### Text under study

Dai-ichi Life Holdings

Corporate Governance Structure

Enhancement of Management Control System

Conduct of Business

Board of Directors

The Board of Directors of Dai-ichi Life Holdings is responsible for making important decisions on the Group's management strategy, management plan, etc. and supervises the execution of business operations. The Board of Directors consists of inside directors with knowledge and experience necessary to perform management in an accurate, fair, and efficient manner and outside directors with the deep insight, rich experience, and independence necessary to fully demonstrate supervisory functions. The number of outside directors makes up one-third or more, in principle. The Board of Directors also takes into consideration its diversity.The Board of Directors meets monthly or as needed.
To improve management transparency, the Nomination Advisory Committee and the Remuneration Advisory Committee made up of the Chairman of the Board, President, and external appointees have been established under the Board of Directors. The Nomination Advisory Committee is responsible for assessing the qualifications of candidates for directorships and deliberating on the appointment and removal of directors and executive officers, and also for assessing the independence of external officers appointed by the company based on independence criteria. The Remuneration Advisory Committee is responsible for deliberating on the remuneration system for directors and executive officers.
In addition, given the prolonged low interest rate environment, the ALM Committee has been established with outside experts included as committee members. This is a voluntary committee that advises on matters regarding further enhancement of asset liability management of the Dai-ichi Life Insurance Company Limited.
Furthermore, the Advisory Board has been established as a voluntary organization regarding management matters in general for the purpose of further strengthening and enhancing governance by obtaining extensive advice from outside experts from a medium- and long-term perspective, given the external environmental change.

Number of directors 16
Number of directors on Audit & Supervisory Committee 5
(as of June 21, 2019)
Number of outside directors 7
Number of outside directors on Audit & Supervisory Committee 3
(as of June 21, 2019)
Number of board meetings 13 (FY2018)

List of directors

Self-evaluation by Board of Directors

To underpin the effectiveness of decision-making by the Board of Directors, the board uses self-evaluation and other techniques to undertake an annual review of the efficiency of its meeting practices and effectiveness of its decision-making, and reports a summary of the results.
In FY2018, all of the directors on the Board of Directors undertook a self-assessment questionnaire involving third-party evaluation that focused primarily on the activities and deliberations of the Board of Directors.
The results of the FY2018 evaluation are available in an attached file.
An ongoing program is in place to improve the effectiveness of the Board of Directors by working through the PDCA improvement cycle, including by administering additional questionnaires to further improve the activities and deliberations of the Board of Directors.

Result of the "self-assessment survey" in 2018 (136KB) PDF

Conduct of business

An executive officer system has been adopted to separate decision-making and supervision from the conduct of business and to strengthen functions. Executive officers are appointed by the Board of Directors and conduct business in accordance with the authority delegated to them by the Board of Directors. The Executive Management Board made up of the president and executive officers appointed by the president meets twice monthly to discuss important management issues and business decisions.

### Exercise aim
According to the Dai-ichi Life Holdings corporate governance text, how often does the Executive Management Board meet?

### Recorded information

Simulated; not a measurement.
{"formula": "Y15HfO24", "space_group": "C2", "property": "magnetic moments under pressure", "method": {"name": "r²SCAN, from cells of slightly less and more volume with the shape and atoms relaxed, at 0 K", "program": "dft", "known_error": "In our tests of r²SCAN on three strongly magnetic metals, the net moment's fall with pressure was within 12% of the measured one in two of them, but three times too small in YFe₂, and in 29 crystals whose d ln m/d ln V was 1 or more, another meta-GGA found no magnetic order in half, and typically differed by a factor of two in the rest."}, "notes": ["The values leave out spin–orbit coupling.", "The remaining notes are on the crystal's structure and ground state.", "Without a U, r²SCAN can turn an insulating oxide or halide with moments into a metal.", "r²SCAN can give a metal moments that are too large, or that the real one lacks, and can choose the wrong order."], "caution": "Some of these results are doubtful; see the notes after them.", "values": {"log_moment_slope_with_log_volume": null, "hydrostatic_bulk_modulus_GPa": 151}, "structure": {"cell": {"a": 14.941, "b": 10.574, "c": 10.577, "beta": 134.9}, "sites": [["Y", "2a", 0, 0.0028, 0], ["Y", "2a", 0, 0.5, 0], ["Y", "2b", 0, 0.5612, 0.5], ["Y", "4c", -0.0055, 0.2769, 0.2407], ["Y", "4c", 0.0016, 0.7821, 0.7501], ["Y", "4c", 0.2187, 0.0311, 0.4709], ["Y", "4c", 0.221, 0.5325, 0.9678], ["Y", "4c", 0.252, 0.7785, 0.7232], ["Y", "4c", 0.2497, 0.7807, 0.2205], ["Hf", "2b", 0, 0.0635, 0.5], ["O", "4c", 0.0911, 0.9183, 0.4909], ["O", "4c", 0.1019, 0.15, 0.2154], ["O", "4c", 0.1011, 0.4086, 0.7104], ["O", "4c", 0.0999, 0.6527, 0.9899], ["O", "4c", 0.1236, 0.1286, 0.7609], ["O", "4c", 0.1305, 0.6417, 0.4778], ["O", "4c", 0.129, 0.9186, 0.979], ["O", "4c", 0.1297, 0.4194, 0.2799], ["O", "4c", 0.1314, 0.1767, 0.5167], ["O", "4c", 0.1425, 0.3838, 0.0208], ["O", "4c", 0.1363, 0.6821, 0.7555], ["O", "4c", 0.1437, 0.8784, 0.268]], "relaxed_in": "r²SCAN", "starting_structure": "a guess, made by putting other elements into another crystal's structure, and relaxing or resizing it with learned potentials"}, "ground_state": {"method": "r²SCAN", "program": "dft", "energy_above_hull_meV_per_atom": 27, "magnetic_order": "ferromagnetic", "kind_of_order_is_decided_in_this_method": false}, "notes_on_the_results": {"notes": ["With 2% less and more volume (steps of 0.02 in ln V), and the shape and atoms relaxed, in the same magnetic order, the pressure changes by +3.15 and −2.89 GPa, which is a bulk modulus of 151 GPa. Each 1% of volume changes a by 0.33%, b by 0.33% and c by 0.33%, and the angles too.", "The moments are too weak for a slope, at 0.026 μB per atom. From the squeezed cell to the stretched one, the integral of the spin density's size is 0.026, 0.026 and 0.026 μB per atom.", "A small strain leads to a lower energy, so the structure may be unstable, and these results are for it with its symmetry kept.", "The remaining notes are on the crystal's structure and ground state.", "The magnetic order is undecided, since no order with opposed spins was tried."]}, "run_times": {"this_property": ["r²SCAN relaxation in a fixed cell, 7 runs (40 atoms, 180 k-points, spin-polarised): from 6.6 min (4 steps) to 13 min (6 steps) on 16 vCPUs (AMD EPYC), summing to 66 min."]}}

### Task response
Twice monthly.